Editor’s Note: This week, we are working with our friends at Slate to talk about originalism: what it is, why it’s terrible and stupid, and what can be done about it before Republican judges use it to bury democracy under a mountain of half-baked Wikipedia citations. First up, Madiba Dennie on “inclusive constitutionalism,” which is the subject of her forthcoming book, The Originalism Trap.

Originalism—the once obscure legal theory now embraced by the right-wing reactionaries on the Supreme Court—should never have taken over in the first place. The originalist ideology maintains that the meaning of the Constitution is fixed at the time of its enactment, and its provisions must be understood now as the public purportedly understood them back then. Yet the Supreme Court expressly rejected that very idea in May 1954 when it decided Brown v. Board of Education and recognized racially segregated schools as unconstitutional: “We cannot turn the clock back to 1868,” the court wrote with reference to the adoption of the 14thAmendment, “or even to 1896 when Plessy v.

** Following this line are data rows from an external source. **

First-principles data

- Cs2Na (space group P-3m1): r2SCAN+rVV10 D_calc 1.77 g cm⁻³, atomisation energy per atom 0.83 eV atom⁻¹, N(EF) 0.643 per eV per atom
- AsSeCl (space group P21/c): r2SCAN+rVV10 D_calc 3.82 g cm⁻³, energy above the convex hull of competing phases 32 meV/atom, atomisation energy per atom 2.80 eV atom⁻¹
- RuMgSi (space group Pnma, no. 62): r²SCAN D_calc 5.56 g cm⁻³, energy above the convex hull of competing phases -67 meV/atom, atomisation energy per atom 4.74 eV atom⁻¹, N(EF) 0.36 per eV per atom
- Sn4Au4Th3 (space group I-42m, no. 121): r²SCAN D_calc 10.32 g cm⁻³, energy above the convex hull of competing phases 135 meV/atom, atomisation energy per atom 4.63 eV atom⁻¹
- MoCdSrBaO6 (space group P21, no. 4): r2SCAN+rVV10 D_calc 6.30 g cm⁻³, energy above the convex hull of competing phases 11 meV/atom, atomisation energy per atom 5.41 eV atom⁻¹
- In4Na3CsTe8 (space group Cc, no. 9): r2SCAN+rVV10 D_calc 4.63 g cm⁻³, energy above the convex hull of competing phases 38 meV/atom, atomisation energy per atom 2.91 eV atom⁻¹
- Pd15La4Na (space group P4/mmm, no. 123): r²SCAN D_calc 10.03 g cm⁻³, energy above the convex hull of competing phases 40 meV/atom, atomisation energy per atom 4.57 eV atom⁻¹, N(EF) 0.41 per eV per atom
- Al8NiAg7Te15I (space group P1, no. 1): r²SCAN D_calc 5.27 g cm⁻³, energy above the convex hull of competing phases 75 meV/atom, atomisation energy per atom 3.15 eV atom⁻¹
- Ta2CTe2 (space group P-3m1): rev-vdW-DF2 D_calc 10.66 g cm⁻³, energy above the convex hull of competing phases -9 meV/atom, N(EF) 0.17 per eV per atom
- CsBa6Zr7O21 (space group R-3): r²SCAN D_calc 6.12 g cm⁻³, energy above the convex hull of competing phases 29 meV/atom, atomisation energy per atom 6.64 eV atom⁻¹, N(EF) 0.33 per eV per atom
- BiSrSbO6 (space group P312, no. 149): r²SCAN D_calc 6.22 g cm⁻³, energy above the convex hull of competing phases 15 meV/atom, atomisation energy per atom 4.41 eV atom⁻¹
- MnMg2GeO6 (space group R3, no. 146): r2SCAN+U D_calc 4.78 g cm⁻³, energy above the convex hull of competing phases 72 meV/atom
Compound; Symmetry; Case; Theory; Remark; Result; measured
SnZn2Te2Se2; P2; 6 GPa; N12; without LO-TO splitting; highest zone-center phonon frequency 240 cm⁻¹; -
Cu2NiRh; Pmm2; -; BLYP; -; net magnetic moment 0.31 μB per atom; -
In4Mo; Im-3m; -; DFT (PBEsol); -; formation energy 0.03 eV per atom; -
RuSrSi3; I4mm; in the SrRuGe3 lattice; AM05; -; density of states within about 0.2 eV of the Fermi level 0.568 states/eV per atom; -
SbSO; I4/mmm; +2% [110] uniaxial strain; DFT (PBEsol); -; computed band gap 0.00 eV; -
PbSr2O4; I4/mmm; -; r2SCAN meta-GGA; -; hole mass (harmonic mean over directions) 0.915 m_e; -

Ferguson was written.”

Crucially, the court’s finest moment was premised on the idea that binding legal interpretation to history is not the only way—or even a good way—to make decisions about the Constitution and the country. Brown provides a welcome reminder that originalism is the tool of segregationists, and that the theory should be treated with the same level of disdain with which comic-book Batman treats guns: “This is the weapon of the enemy. We do not need it. We will not use it.”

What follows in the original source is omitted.